Thursday January 11, 2018 – Devoted to Public Reading
Paul told Timothy to “devote yourself to the public reading of Scripture, to preaching and to teaching.” (1 Timothy 4:13) “That’s a passage about preaching,” notes author Tim Challies, “but it’s also a passage about just plain reading the Bible out loud. Here are some of the benefits of reading out loud.
Reading aloud is multi-sensory—Outside worship services, our engagement with Scripture tends to involve only one of our five senses—sight. When we add hearing to seeing, we stimulate different areas of our brain, providing a multi-sensory experience that can help us have a more meaningful experience with the Word of God.
Reading aloud improves retention—When we read aloud, the words we speak are translated into speech, giving us two types of memories—the knowledge of producing the spoken words as well as the memory of hearing them. This makes our memory for the spoken word more distinct from the verses we read silently.
Reading aloud slows us down—Our eyes and brains are faster than our mouths. When we read silently we see and process the words rapidly. Reading aloud forces us to read more slowly, which gives us more time to process what we’re reading and broadens our opportunity to hear God speak through Scripture. It is also valuable to read aloud to several individuals and groups. Here are some tips for making reading aloud part of your routine.

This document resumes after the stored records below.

DFT results

- Co<sub>13</sub>Fe<sub>4</sub>Nd<sub>2</sub> [R3m]: DFT-r2SCAN (remark: 4f moments left out) net magnetic moment 1.7 μB per atom
- In<sub>2</sub>Pd<sub>3</sub>Ba [P6/mmm]: DFT-r2SCAN net magnetic moment 0.0 μB per atom
- NbSc<sub>5</sub>N<sub>6</sub> [C2/m]: DFT-r2SCAN net magnetic moment 0.0 μB per atom
- Ir<sub>2</sub>La<sub>3</sub> [R-3]: DFT-r2SCAN net magnetic moment 0.0 μB per atom
- Ti<sub>8</sub>ON<sub>3</sub> [C2/m]: DFT-PBEsol net magnetic moment 0.0 μB per atom
- barium hexafluoronickelate(IV) [R-3m]: DFT-r2SCAN net magnetic moment 0.0 μB per atom
- CsLaZnS3 [Cmcm]: r²SCAN+rVV10 net magnetic moment 0.0 μB per atom
- Al<sub>20</sub>V<sub>2</sub>Er [Fd-3m]: DFT-r2SCAN (remark: 4f moments left out) net magnetic moment 0.0 μB per atom
- Ti<sub>4</sub>Sc<sub>2</sub>O<sub>9</sub> [P-3c1]: DFT-r2SCAN (remark: the magnetic order is undecided) net magnetic moment 0.1 μB per atom
- gamma-brass (Zn<sub>8</sub>Cu<sub>5</sub>): DFT-r2SCAN net magnetic moment 0.0 μB per atom
- Co<sub>2</sub>ThGe<sub>2</sub> [I4/mmm]: DFT-r2SCAN net magnetic moment 0.4 μB per atom
- Sr7ScRh8Te8O48 [C2]: DFT-r2SCAN (remark: the magnetic order is undecided) net magnetic moment 0.1 μB per atom
- FeLi<sub>3</sub>K<sub>2</sub>O<sub>4</sub> [P2<sub>1</sub>/c]: r²SCAN+U net magnetic moment 0.0 μB per atom
- CsPtGe [Cmce]: DFT-r2SCAN net magnetic moment 0.0 μB per atom
- Ir<sub>3</sub>MnTb<sub>2</sub> [P6<sub>3</sub>/mmc]: DFT-r2SCAN (remark: 4f moments left out) net magnetic moment 0.0 μB per atom
- Ti2In2N [R-3m]: DFT-PBEsol net magnetic moment 0.0 μB per atom
- Ca<sub>4</sub>SrO<sub>5</sub> [C2/m]: DFT-r2SCAN net magnetic moment 0.0 μB per atom
- Ga<sub>3</sub>Mn<sub>2</sub> [I4/mmm]: DFT-r2SCAN net magnetic moment 0.0 μB per atom
- Ba3InN [C2/m]: r²SCAN+rVV10 net magnetic moment 0.0 μB per atom
- Ti2PdAl3 [P63/mmc]: DFT-r2SCAN net magnetic moment 0.4 μB per atom
- Nb5Te [Cmmm]: r²SCAN+rVV10 net magnetic moment 0.0 μB per atom
- chromium diselenide [P-3m1]: optB88-vdW net magnetic moment 0.7 μB per atom
- BiScS3 [R3c]: DFT-r2SCAN net magnetic moment 0.0 μB per atom
- Heusler MnFe<sub>2</sub>Ge: DFT-r2SCAN net magnetic moment 0.0 μB per atom [expt.: MnFe2Ge (hexagonal DO19, P63/mmc): saturation moment per atom = 1.212 μB (5 K, vibrating sample magnetometry)]
- ZrPbS<sub>3</sub> [Pnma]: DFT-r2SCAN net magnetic moment 0.0 μB per atom
- Rh<sub>3</sub>Li<sub>2</sub>B<sub>2</sub> [Pbam]: DFT-r2SCAN net magnetic moment 0.0 μB per atom
- Au<sub>2</sub>Ag<sub>2</sub>Pd [C2/m]: DFT-r2SCAN net magnetic moment 0.0 μB per atom
- NaLi₂AsO₄ [Pmn2₁]: r²SCAN+rVV10 net magnetic moment 0.0 μB per atom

You and your family—It might feel odd at first, but try reading aloud to yourself regularly during your individual Bible reading sessions. Or add reading aloud to your family night or family devotional time.
The young and the old—Offer to read to children who might only hear about God during Sunday school class. Or perhaps volunteer to read to the elderly, who because of infirmity or advanced age might no longer be able to read the Bible for themselves. Every believer, whether young or old, benefits from being frequently engaged with Scripture. Try it yourself this week at the dinner table.